How to solve the R error - error in svd(x, nu = 0) : infinite or missing values in 'x'

An error in svdx nu 0 : infinite or missing values in ‘x’ essentially means that your R code is failing to properly run singular value decomposition (SVD) on a matrix (x) due to infinite or missing values within the collection. To be a little more concise, you can think of it as R trying, and failing, to run a mathematical operation on a non-numeric variable.

An Overview of Singular Value Decomposition

Variable mutability is one of R’s defining traits. The language makes it easy to manipulate complex datasets from one form to another. And this makes R a natural fit for singular value decomposition (SVD). SVD describes a method to decompose a matrix into separate components. This can then be extended to factorize the matrices into singular values. The technique is incredibly value for anyone working with data analysis. For example, SVD is often used as a method of informational compression or collaborative filtering within recommendation systems. But it’s also used for image compression, noise reduction, and really anything that involves reducing huge and complex sets of information into smaller forms that still maintain the original’s overall meaning.

However, this description also highlights where the R error comes from. For SVD to work it needs to align with similarities in the dataset. If a value is essentially non-numeric it can’t align with the numeric values used by SVD. And in particular, this error points out that a value is either null (NA) or infinite. Values can’t be used if they essentially signify nothing. Or, conversely, it’s equally useless if it signifies a container holding every value (inf).

Fixing SVD Compatibility

The previous discussion might paint a rather complex picture. But the actual cause of the error really does simply come down to the same basic issue with missing values or incompatible variables that you’re probably more than used to debugging. Before going on to describe how to fix the error, take a look at how it can be triggered.

ourMatrix <- matrix(c(2, 4, NA, 8, Inf, 12), ncol=2)
svd(ourMatrix, nu = 0)

Note that we’re not using svdx or any special libraries here. We’re simply creating a matrix called ourMatrix and sending it to svd as an argument.

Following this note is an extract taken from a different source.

Estimated by a model fitted to DFT

ML-predicted r2SCAN+rVV10 gives the PtSn2(111) (Fm-3m)/tungsten(100) (Im-3m) interface a work per unit area to separate the interface into two free surfaces of 2.91 J m-2. ML-predicted r2SCAN+rVV10 gives the LaRh(010) (Cmcm)/zirconia(100) (P42/nmc) interface (remark: this method failed a lab check: work of separation) a work per unit area to separate the interface into two free surfaces of 1.38 J m-2. ML-predicted r2SCAN+rVV10 gives the Ti3B4(001) (Immm)/barium telluride (100) (Fm-3m) interface (remark: this method failed a lab check: work of separation) a work per unit area to separate the interface into two free surfaces of 0.91 J m-2. ML-predicted r2SCAN+rVV10 gives the ZrNi3(10-10) (P63/mmc)/SrTl(110) (Pm-3m) interface a work per unit area to separate the interface into two free surfaces of 2.46 J m-2. ML-predicted r2SCAN+rVV10 predicts that the Ti2GaC(0001) (P63/mmc)/gallium nitride (10-10) (P63mc) interface (remark: this method failed a lab check: work of separation) has a work per unit area to separate the interface into two free surfaces of 4.04 J m-2. ML-predicted r2SCAN+rVV10 predicts that the ruthenium(10-11) (P63/mmc)/Ca3BiN(110) (Pm-3m) interface (remark: this method failed a lab check: work of separation) has a work per unit area to separate the interface into two free surfaces of 1.69 J m-2. ML-predicted r2SCAN+rVV10 predicts that the zirconium(10-11) (P63/mmc)/calcium hydride chloride (001) (P4/nmm) interface (remark: this method failed a lab check: work of separation) has a work per unit area to separate the interface into two free surfaces of 0.57 J m-2. ML-predicted r2SCAN+rVV10 gives Pnma ZrGe(001) on P63/mmc Cr2AlC(0001) a work per unit area to separate the interface into two free surfaces of 3.66 J m-2. ML-predicted r2SCAN+rVV10 predicts that the cobalt(111) (Fm-3m)/magnesium titanate (0001) (R-3) interface (remark: this method failed a lab check: work of separation) has a work per unit area to separate the interface into two free surfaces of 0.82 J m-2. ML-predicted r2SCAN+rVV10 predicts that the copper(100) (Fm-3m)/gold(I) bromide (001) (P42/ncm) interface (remark: this method failed a lab check: work of separation) has a work per unit area to separate the interface into two free surfaces of 0.64 J m-2. ML-predicted r2SCAN+rVV10 gives Fm-3m ScSe(100) on P6/mmm SrPd5(10-10) a work per unit area to separate the interface into two free surfaces of 2.83 J m-2. ML-predicted r2SCAN+rVV10 predicts that the nickel(111) (Fm-3m)/barium selenide (100) (Fm-3m) interface (remark: this method failed a lab check: work of separation) has a work per unit area to separate the interface into two free surfaces of 1.05 J m-2. ML-predicted r2SCAN+rVV10 gives the boron arsenide (111)A (F-43m)/germanium(111) (Fd-3m) interface a work per unit area to separate the interface into two free surfaces of 2.09 J m-2. ML-predicted r2SCAN+rVV10 predicts that the FeNi3(100) (Pm-3m)/cadmium(0001) (P63/mmc) interface has a work per unit area to separate the interface into two free surfaces of 2.67 J m-2. ML-predicted r2SCAN+rVV10 gives Fm-3m Ca(100) on P4/nmm BaHCl(001) (remark: this method failed a lab check: work of separation) a work per unit area to separate the interface into two free surfaces of 0.27 J m-2. ML-predicted r2SCAN+rVV10 predicts that the NiMnSb(111) (F-43m)/SrPd5(10-10) (P6/mmm) interface has a work per unit area to separate the interface into two free surfaces of 3.92 J m-2. ML-predicted r2SCAN+rVV10 predicts that the interface between AgMg(110) and zirconium monosilicide (111) (remark: this method has passed no lab check, and failed one on pairs that react) has a reversible work per unit area to separate the interface into two free surfaces of 2.08 J m-2. ML-predicted r2SCAN+rVV10 predicts that the TbHg(100) (Pm-3m)/hafnium monosilicide (210) (Pnma) interface has a work per unit area to separate the interface into two free surfaces of 2.67 J m-2. ML-predicted r2SCAN+rVV10 predicts that I41/amd Mo2N(100) on P63/mmc Li3P(10-10) (remark: this method failed a lab check: work of separation) has a work per unit area to separate the interface into two free surfaces of 1.22 J m-2. ML-predicted r2SCAN+rVV10 gives the HfRu(111) (Pm-3m)/aluminum phosphide (111)A (F-43m) interface (remark: this method failed a lab check: work of separation) a work per unit area to separate the interface into two free surfaces of 3.6 J m-2. ML-predicted r2SCAN+rVV10 gives the SrPd5(11-21) (P6/mmm)/rhodium trifluoride (01-12) (R-3c) interface (remark: this method failed a lab check: work of separation) a work per unit area to separate the interface into two free surfaces of 2.12 J m-2. ML-predicted r2SCAN+rVV10 predicts that the barium molybdate (001) (I41/a)/strontium zirconate (110) (Pm-3m) interface has a work per unit area to separate the interface into two free surfaces of 1.03 J m-2. ML-predicted r2SCAN+rVV10 gives the dysprosium(10-10) (P63/mmc)/sodium sulfide (111) (Fm-3m) interface (remark: this method failed a lab check: work of separation) a work per unit area to separate the interface into two free surfaces of 0.66 J m-2. ML-predicted r2SCAN+rVV10 predicts that the molybdenum disulfide (0001) (P63/mmc)/thallium indium ditelluride (110) (I4/mcm) interface has a work per unit area to separate the interface into two free surfaces of 0.26 J m-2.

The problem is obvious in this example as we’re explicitly creating values of inf and NA. But even if it’s not as explicitly declared in your own code, something similar has seeped into it if you’re seeing this error. And, as you’d expect, running svd against ourMatrix does indeed trigger the expected error message. The main issue simply comes down to the fact that both a total void and infinity count as missing data. The svd function is equally unable to work with each of those values so they’re treated as missing.

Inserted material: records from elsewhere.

Neither calculated nor measured, every value below is a machine-learned model's estimate of what the named method would find. Some random noise has been added.

Q: What is the surrogate HSE06 neutral-pair binding energy for the nearest-neighbour pair of interstitial W and Zr at an interstitial site in SiGe? A: about 1.2 eV.
For monoclinic HfO2 containing the Bi-on-O substitution and vanadium at an interstitial site as nearest neighbours, the surrogate HSE06 pair dissociation energy (energy needed to split the neutral pair into isolated neutral defects) is 2.7 eV.
For the defect-defect binding energy of an empty W lattice site directly beside vanadium at a site normally held by W in bulk 2H-WSe2 (remark: all defects neutral), surrogate HSE06 yields about 0.2 eV.
The surrogate HSE06 functional places the neutral complex binding energy for interstitial N paired with vanadium at a site normally held by Si at nearest-neighbour distance in silicon at 2.7 eV.
In this work, the work of separation after relaxation for the Al(111)-on-rock salt-type LiF(001) interface carrying C at a coverage of 0.92 ML (remark: this method failed a lab check: a work of adhesion's change between two substrates) at the surrogate r2SCAN+rVV10 level is 0.2 J/m2.
As for the P_Si substitutional defect at the plane of contact between GdSi and Si(110) (remark: an idealized interface), the solute segregation energy (energy with the dopant at its preferred interface site less that with it in the semiconductor) with surrogate r2SCAN comes out at about -0.71 eV.
Surrogate HSE06 | the 1NN complex of Cd occupying one Ge site with a single Pt atom replacing Ge in germanium | pair binding strength (energy by which the neutral pair lies below its separate neutral constituents) | 0.63 eV
With exchange and correlation described by surrogate HSE06, the binding energy (separated minus paired, all defects neutral) for the 1NN complex of substitutional N with interstitial Ru in Si (Fd-3m) is 1.76 eV.
In the case of a substitutional Be atom at the interface of SiGe(001) with an overlayer of Gd (hcp) (remark: an idealized interface), the dopant segregation energy from surrogate r2SCAN is -1.3 eV.
If surrogate r2SCAN is used for In on a host lattice site where Mo3Si meets Ge(111) (remark: an idealized interface), the resulting interfacial dopant segregation energy is about -0.8 eV.
Result for Mg occupying one Si site at the plane of contact between Ta2Ni and Si(001) (remark: an idealized interface), surrogate r2SCAN level, interfacial dopant segregation energy: about -3.5 eV.
Surrogate r2SCAN | an extra Ti atom between lattice sites at the Si(110) face beneath a layer of Nb3Sn (remark: an idealized interface) | segregation energy (minimum dopant energy over interface sites minus its energy within the semiconductor) | about -2.07 eV
The surrogate HSE06 data give the total binding energy (neutral cluster relative to all its separate neutral parts, positive if bound) for a complex of one vacancy and one Mg and one Te on adjoining lattice sites in silicon as 5.4 eV.
For the dopant-decorated vacancy B2MgV in silicon (remark: all defects neutral), the total binding energy expected from surrogate HSE06 is 3.6 eV.
When a substitutional Sb atom at the interface that Si(001) forms with amorphous Y0.8Al0.2O1.5 (remark: an idealized interface; a learned potential made the glass) is treated with surrogate r2SCAN, the solute segregation energy (energy with the dopant at its preferred interface site less that with it in the semiconductor) is -0.1 eV.

Surrogate-model predictions

| compound | theory | remark | result |
|---|---|---|---|
| cubic Cu3Au(100)/tetragonal Nb5Ge3(110) | ML-r²SCAN+rVV10 | - | work of interfacial separation 3.6 J m-2 |
| P6/mmm NbB2(10-11) on R-3 MgPSe3(0001) | ML-r²SCAN+rVV10 | this method failed a lab check: work of separation | work of interfacial separation 0.5 J m-2 |
| zirconium(0001)/magnesium titanate (10−14) interface | ML-r²SCAN+rVV10 | this method failed a lab check: a work of adhesion's change between two substrates | work of separation (WoS) 2.1 J m-2 |
| tantalum(110)/dimolybdenum boride (101) interface | ML-r²SCAN+rVV10 | this method has passed no lab check, and failed one on pairs that react | work of separation (WoS) 5.3 J m-2 |
| Fm-3m LiF(100) on P4/nmm BaZrN2(001) | ML-r²SCAN+rVV10 | - | work of interfacial separation 0.5 J m-2 |
| Im-3m Ta(100) on P63/mmc Nb2AlC(0001) | ML-r²SCAN+rVV10 | - | work of interfacial separation 4.5 J m-2 |
| P-3m1 Co2AlSi2(01-11) on I4/mmm HfH2(101) | ML-r²SCAN+rVV10 | - | work of interfacial separation 2.7 J m-2 |
| monoclinic hafnium trisulfide (001)/post-perovskite CaPtO3(110) | ML-r²SCAN+rVV10 | - | work of interfacial separation 0.6 J m-2 |
| cubic sodium chloride (100)/tetragonal lanthanum copper oxyselenide (102) | ML-r²SCAN+rVV10 | - | work of interfacial separation 0.6 J m-2 |
| fcc silver(100)/rock-salt lithium fluoride (100) | ML-r²SCAN+rVV10 | this method failed a lab check: work of separation | work of interfacial separation 0.4 J m-2 |
| Fm-3m NbN(100) on I4/mmm Ba2ZnN2(110) | ML-r²SCAN+rVV10 | this method failed a lab check: work of separation | work of interfacial separation 1.4 J m-2 |
| Cmc21 MoP2(111) on R-3m As(0001) | ML-r²SCAN+rVV10 | - | work of interfacial separation 0.7 J m-2 |
| tetragonal cobalt distannide (101)/rhombohedral LiPb(11-20) | ML-r²SCAN+rVV10 | - | work of interfacial separation 1.1 J m-2 |
| L12 trinickel silicide (100)/rhombohedral LiPb(01-12) | ML-r²SCAN+rVV10 | - | work of interfacial separation 2.5 J m-2 |
| palladium(001)/SrO-terminated strontium titanate (001) interface | ML-r²SCAN+rVV10 | this method failed a lab check: a work of adhesion's change between two substrates | work of separation (WoS) 1.2 J m-2 |
| Im-3m Li(110) on Pnma BaCeO3(010) | ML-r²SCAN+rVV10 | this method failed a lab check: work of separation | work of interfacial separation 1.4 J m-2 |
| orthorhombic FeAl3Si2(001)/cubic iridium(100) | ML-r²SCAN+rVV10 | - | work of interfacial separation 5.5 J m-2 |
| titanium disilicide (001) [Cmcm]/hexagonal copper aluminum oxide (10-10) | ML-r²SCAN+rVV10 | this method failed a lab check: work of separation | work of interfacial separation 0.9 J m-2 |
| orthorhombic copper antimony disulfide (001)/tetragonal lead titanate (100) | ML-r²SCAN+rVV10 | - | work of interfacial separation 0.6 J m-2 |
| Pm-3m NdZn(111) on P-31c Ti3O(0001) | ML-r²SCAN+rVV10 | - | work of interfacial separation 3.3 J m-2 |
| ruthenium aluminide (110)/strontium stannate (001) interface | ML-r²SCAN+rVV10 | this method failed a lab check: a work of adhesion's change between two substrates | work of separation (WoS) 2.4 J m-2 |
| hexagonal niobium diboride (0001)/cubic YIr2(100) | ML-r²SCAN+rVV10 | - | work of interfacial separation 4.9 J m-2 |
| hexagonal niobium gallium carbide (0001)/rhombohedral sodium bifluoride (01-12) | ML-r²SCAN+rVV10 | this method failed a lab check: work of separation | work of interfacial separation 0.6 J m-2 |
| tetragonal Nb5Te4(110)/cubic calcium sulfide (100) | ML-r²SCAN+rVV10 | this method failed a lab check: work of separation | work of interfacial separation 0.3 J m-2 |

Machine-learning estimates, not calculations

Within ML-estimated r²SCAN+rVV10, Pm-3m ZrRh3 (110) on top of P-4m2 Si3Ge (110) [diamond structure (100)] (remark: this method failed a lab check: work of separation) is found to have a work of separation (WoS) of 4.36 J/m².
Within ML-estimated r²SCAN+rVV10, Pmn21 AgCd2GaS4 (010) on top of Fm-3m CaO (100) is found to have a work of separation (WoS) of 0.63 J/m².
P-4m2 AlInP2 (112) [zincblende (110)] on top of I-42d ZnSiAs2 (110) was studied in ML-estimated r²SCAN+rVV10, where its work of separation (WoS) equals 1.89 J/m².
Within ML-estimated r²SCAN+rVV10, P-6m2 NbN (10-10) on top of P63/mmc ScTe (10-11) is found to have a work of separation (WoS) of 2.14 J/m².
Within ML-estimated r²SCAN+rVV10, P6/mmm LaCu2 (0001) on top of P63/mcm Zr5Al3C (0001) is found to have a work of separation (WoS) of 3.12 J/m².
P-3c1 Mg4Nb2O9(0001) on P63mc MgTe(10-10) was studied in ML-estimated r²SCAN+rVV10, where its work of separation (WoS) equals 0.83 J/m².
Fm-3m NaCl (100) on top of I-4 ZnGa2Se4 (100) was studied in ML-estimated r²SCAN+rVV10, where its work of separation (WoS) equals 0.16 J/m².
Within ML-estimated r²SCAN+rVV10, Pnma BiF3 (101) on top of P-3m1 Pr2O2S (0001) is found to have a work of separation (WoS) of 1.15 J/m².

Machine-learning estimates, not calculations

ML-predicted r²SCAN+rVV10 run on Pm-3m AuZn(100) on Fm-3m HfN(100) finished: work of separation W_sep = 2.5 J/m2
ML-predicted r²SCAN+rVV10 run on RbTbSe2(10-14)/RbIO3(11-20) finished: work of separation W_sep = 0.5 J/m2
ML-predicted r²SCAN+rVV10 run on Hf5Si3(0001)/MgBe2N2(0001) (remark: this method failed a lab check: work of separation) finished: work of separation W_sep = 1.7 J/m2
ML-predicted r²SCAN+rVV10 run on Sr3SnO(100)/OsAl2(001) (remark: this method failed a lab check: work of separation) finished: work of separation W_sep = 1.7 J/m2
ML-predicted r²SCAN+rVV10 run on Cr2AlC(0001)/V3B2(110) finished: work of separation W_sep = 5.8 J/m2
ML-predicted r²SCAN+rVV10 run on AuSn(10-10)/Nb3B2(110) finished: work of separation W_sep = 3.1 J/m2
ML-predicted r²SCAN+rVV10 run on ZrAl3(001)/NiSi(111) finished: work of separation W_sep = 3.6 J/m2
ML-predicted r²SCAN+rVV10 run on P-6m2 MoP(10-10) on Fm-3m TaN(100) finished: work of separation W_sep = 3.7 J/m2
ML-predicted r²SCAN+rVV10 run on NdTe(100)/Cu2SnTe3(010) finished: work of separation W_sep = 0.8 J/m2
ML-predicted r²SCAN+rVV10 run on ScTe(10-10)/NbAu2(11-20) finished: work of separation W_sep = 1.4 J/m2
ML-predicted r²SCAN+rVV10 run on β-Co(100)/PtSi(100) finished: work of separation W_sep = 3.6 J/m2
ML-predicted r²SCAN+rVV10 run on CaF2(110)/TmNiSb(110) finished: work of separation W_sep = 0.9 J/m2
ML-predicted r²SCAN+rVV10 run on CuAu3(100)/ZrPtGe(100) finished: work of separation W_sep = 3.9 J/m2
ML-predicted r²SCAN+rVV10 run on Ni(111)/AgI(111)A (remark: this method failed a lab check: work of separation) finished: work of separation W_sep = 1.3 J/m2
ML-predicted r²SCAN+rVV10 run on ZrO2(001) (baddeleyite type) covered by Ce(001) (remark: this method failed a lab check: a work of adhesion's change between two substrates) finished: work of separation W_sep = 2.1 J/m2
ML-predicted r²SCAN+rVV10 run on PrPt2(100)/Cu3NbSe4(100) (remark: this method failed a lab check: work of separation) finished: work of separation W_sep = 1.8 J/m2
ML-predicted r²SCAN+rVV10 run on Im-3m Fe(110) on Fm-3m Xe(100) (remark: this method failed a lab check: work of separation) finished: work of separation W_sep = 0.3 J/m2
ML-predicted r²SCAN+rVV10 run on V3B4(001)/Ba2CaWO6(001) (remark: this method failed a lab check: work of separation) finished: work of separation W_sep = 3.9 J/m2
ML-predicted r²SCAN+rVV10 run on La2Si2O7(001)/CaGeN2(101) finished: work of separation W_sep = 2.1 J/m2
ML-predicted r²SCAN+rVV10 run on Cu6Sn5(001)/CuAu3(110) finished: work of separation W_sep = 2.4 J/m2
ML-predicted r²SCAN+rVV10 run on LuIr2(110)/CaTiO3(001) (remark: this method failed a lab check: work of separation) finished: work of separation W_sep = 2.4 J/m2
ML-predicted r²SCAN+rVV10 run on α-W(111)/Sn2S3(001) (remark: this method failed a lab check: work of separation) finished: work of separation W_sep = 2.9 J/m2
ML-predicted r²SCAN+rVV10 run on Fm-3m Ir(111) on Pbcn FeAl3Si2(110) finished: work of separation W_sep = 4.9 J/m2
ML-predicted r²SCAN+rVV10 run on ScPd3(110)/SmRh(110) finished: work of separation W_sep = 3.1 J/m2
ML-predicted r²SCAN+rVV10 run on Fm-3m Mg2Sn(111) on P63/mmc BaAgSb(0001) finished: work of separation W_sep = 0.9 J/m2
ML-predicted r²SCAN+rVV10 run on LiOH(001)/SrCO3(101) finished: work of separation W_sep = 0.4 J/m2
ML-predicted r²SCAN+rVV10 run on TmTl(111)/LaZn5(11-21) finished: work of separation W_sep = 2.1 J/m2
ML-predicted r²SCAN+rVV10 run on VP(10-10)/TiO(20-1) finished: work of separation W_sep = 2.2 J/m2
ML-predicted r²SCAN+rVV10 run on Co2Si-type Ni2Si(100) covered by Pt(001) (remark: this method has passed no lab check, and failed one on pairs that react) finished: work of separation W_sep = 4.1 J/m2
ML-predicted r²SCAN+rVV10 run on TiGa3(001)/BaCu2O2(001) (remark: this method failed a lab check: work of separation) finished: work of separation W_sep = 1.7 J/m2
ML-predicted r²SCAN+rVV10 run on NbSb2(20-1)/Y2C(0001) finished: work of separation W_sep = 2.6 J/m2
ML-predicted r²SCAN+rVV10 run on Fm-3m Cu(111) on P-3m1 SrMg2As2(10-11) (remark: this method failed a lab check: work of separation) finished: work of separation W_sep = 1.2 J/m2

ourMatrix <- matrix(c(2, 4, NA, 8, Inf, 12), ncol=2)
cat(“Original matrix:\n”)
print(ourMatrix)
cat(“\nSVD with our original matrix:\n”)
try({
svd(ourMatrix, nu = 0)
})
ourMatrix[is.na(ourMatrix)] <- 0
ourMatrix[is.infinite(ourMatrix)] <- max(ourMatrix[!is.infinite(ourMatrix)])
cat(“\nCorrected matrix:\n”)
print(ourMatrix)
cat(“\nSVD on corrected matrix:\n”)
svdResult <- svd(ourMatrix, nu = 0)
print(svdResult)

We begin in the same way as the first example with a matrix called ourMatrix. And, once again, we populate it with an NA and inf variable. And, once again, we find that we can’t properly process the matrix through the svd function. There are a few possible methods that could be used to correct the matrix so that it can be properly processed. But in this example, we’ll just do a simple check for both “na” and “inf”. We then correct the values and reassign them. Next, we print out the corrected ourMatrix so that we can see that the changes have properly fixed the initial problems. Finally, we run svdResult again with the corrected matrix and assign it to svdResult before printing it to the screen.

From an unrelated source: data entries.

Estimated by a model fitted to DFT

According to ML-estimated HSE, substitutional titanium on the gallium site adjacent to carbon in an interstitial position in zinc blende GaAs has a pair binding energy (Fermi energy at the valence band edge, isolated defects minus complex) of 0.21 eV.
At the estimated HSE level, Be on Hf's site next to Li on Zr's site in HfZrO4 (space group Pc) (an ordered alloy) shows a pair binding energy (Fermi energy at mid-gap, isolated defects minus complex) of -0.56 eV.
At the ML-estimated HSE level, substitutional zinc adjacent to vanadium in an interstitial position in diamond cubic Si shows a pair binding energy (neutral defects, isolated defects minus complex) of 2.62 eV.
At the ML-predicted HSE level, substitutional tin on the lanthanum site adjacent to a vacant oxygen site in hexagonal La₂O₃ (space group P3̄m1) shows a pair binding energy (neutral defects, isolated defects minus complex) of 1.87 eV.
At the ML-estimated HSE level, potassium in an interstitial position adjacent to nickel in an interstitial position in m-HfO₂ shows a pair binding energy ((Kᵢ–Niᵢ)⁺² formed from Kᵢ⁺¹ + Niᵢ⁺¹, isolated defects minus complex) of -0.14 eV.
According to ML-estimated HSE, substitutional oxygen on the nitrogen site adjacent to vanadium in an interstitial position in h-BN has a pair binding energy ((O_N–vanadiumᵢ)⁺³ formed from O_N⁺¹ + vanadiumᵢ⁺², isolated defects minus complex) of -2.56 eV.
At the estimated HSE level, B on Ga's site next to Sn on In's site in CuAu-I ordered InGaAs2 (space group P-4m2) (an ordered alloy) shows a pair binding energy ((B_Ga–Sn_In)⁺¹ formed from B_Ga⁰ + Sn_In⁺¹, isolated defects minus complex) of -0.04 eV.
According to estimated HSE, substitutional sulfur on the silicon site adjacent to manganese in an interstitial position in zinc blende SiGe (an ordered alloy) has a pair binding energy ((S_Si–Mnᵢ)⁺² formed from S_Si⁺¹ + Mnᵢ⁺¹, isolated defects minus complex) of 0.38 eV.
According to ML-predicted HSE, substitutional hafnium on the gallium site adjacent to fluorine in an interstitial position in wurtzite GaN has a pair binding energy ((Hf_Ga–Fᵢ)⁺¹ formed from Hf_Ga⁺¹ + Fᵢ⁰, isolated defects minus complex) of 0.58 eV.
At the surrogate HSE level, substitutional carbon on the oxygen site adjacent to substitutional cadmium on the aluminum site in alpha-Al₂O₃ shows a pair binding energy ((C_O–Cd_Al)⁺² formed from C_O⁺³ + Cd_Al⁻¹, isolated defects minus complex) of 2.22 eV.
At the ML-estimated HSE level, F on O's site next to Nb on Zr's site in ZrSiO4 (space group I41/amd) shows a pair binding energy ((F_O–Nb_Zr)⁰ formed from F_O⁺¹ + Nb_Zr⁻¹, isolated defects minus complex) of 0.76 eV.
According to ML-predicted HSE, Sc on Sn's site next to Ta on Sn's site in rutile SnO2 (space group P42/mnm) has a pair binding energy ((Sc_Sn–Ta_Sn)⁰ formed from Sc_Sn⁻¹ + Ta_Sn⁺¹, isolated defects minus complex) of 0.74 eV.
According to ML-estimated HSE, Li on Ce's site next to Mn on Ce's site in ceria (CeO2) (space group Fm-3m) has a pair binding energy ((Li_Ce–Mn_Ce)⁺¹ formed from Li_Ce⁰ + Mn_Ce⁺¹, isolated defects minus complex) of 0.77 eV.
According to ML-predicted HSE, substitutional carbon on the oxygen site adjacent to substitutional magnesium on the hafnium site in hafnon (HfSiO₄) has a pair binding energy (neutral defects, isolated defects minus complex) of 6.02 eV.
At the ML-predicted HSE level, substitutional gallium adjacent to sodium in an interstitial position in Ge-I shows a pair binding energy (neutral defects, isolated defects minus complex) of 1.15 eV.
At the surrogate HSE level, substitutional indium on the titanium site adjacent to substitutional rhenium on the titanium site in rutile TiO₂ shows a pair binding energy ((In_Ti–Re_Ti)⁺² formed from In_Ti⁻¹ + Re_Ti⁺³, isolated defects minus complex) of 0.26 eV.
At the estimated HSE level, W on In's site next to interstitial Co in bixbyite In2O3 (space group Ia-3) shows a pair binding energy (Fermi energy at the conduction band edge, isolated defects minus complex) of -0.43 eV.
At the ML-estimated HSE level, substitutional niobium on the aluminum site adjacent to a vacant nitrogen site in wurtzite AlN (space group P6₃mc) shows a pair binding energy ((Nb_Al–Va_N)⁻² formed from Nb_Al⁻¹ + Va_N⁻¹, isolated defects minus complex) of 3.3 eV.
According to estimated HSE, substitutional hafnium on the carbon site adjacent to substitutional phosphorus on the silicon site in 4H-SiC (space group P6₃mc) has a pair binding energy (neutral defects, isolated defects minus complex) of 0.83 eV.
At the surrogate HSE level, fluorine in an interstitial position adjacent to nitrogen in an interstitial position in alpha-quartz SiO₂ (space group P3₂21) shows a pair binding energy (neutral defects, isolated defects minus complex) of 3.17 eV.
According to ML-predicted HSE, substitutional iron on the zirconium site adjacent to substitutional titanium on the zirconium site in monoclinic ZrO₂ (space group P2₁/c) has a pair binding energy (Fermi energy at mid-gap, isolated defects minus complex) of 0.09 eV.
At the ML-HSE level, Al on Si's site next to Zn on Si's site in beta-Si3N4 (space group P63/m) shows a pair binding energy ((Al_Si–Zn_Si)⁻² formed from Al_Si⁻¹ + Zn_Si⁻¹, isolated defects minus complex) of -0.32 eV.
At the estimated HSE level, substitutional scandium on the beryllium site adjacent to copper in an interstitial position in wurtzite BeO (space group P6₃mc) shows a pair binding energy (Fermi energy at mid-gap, isolated defects minus complex) of -0.38 eV.
At the surrogate HSE level, antisite indium on the phosphorus sublattice adjacent to substitutional sulfur on the phosphorus site in zinc blende InP (space group F4̄3m) shows a pair binding energy (neutral defects, isolated defects minus complex) of 0.76 eV.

In real-world conditions, you might want to try wrapping this concept into a full function if the inf or null values come up a lot in your code. This is generally best performed shortly after data is first imported. And preferably as part of the process that actually creates or imports the data. It’s generally a good idea to fully clean your data of any potential issues like this before it’s exposed to the larger ecosystem of your R code. The general rule is to keep data formatted into a predictable state. Both the R interpreter and you should always know how your data is formatted at all times.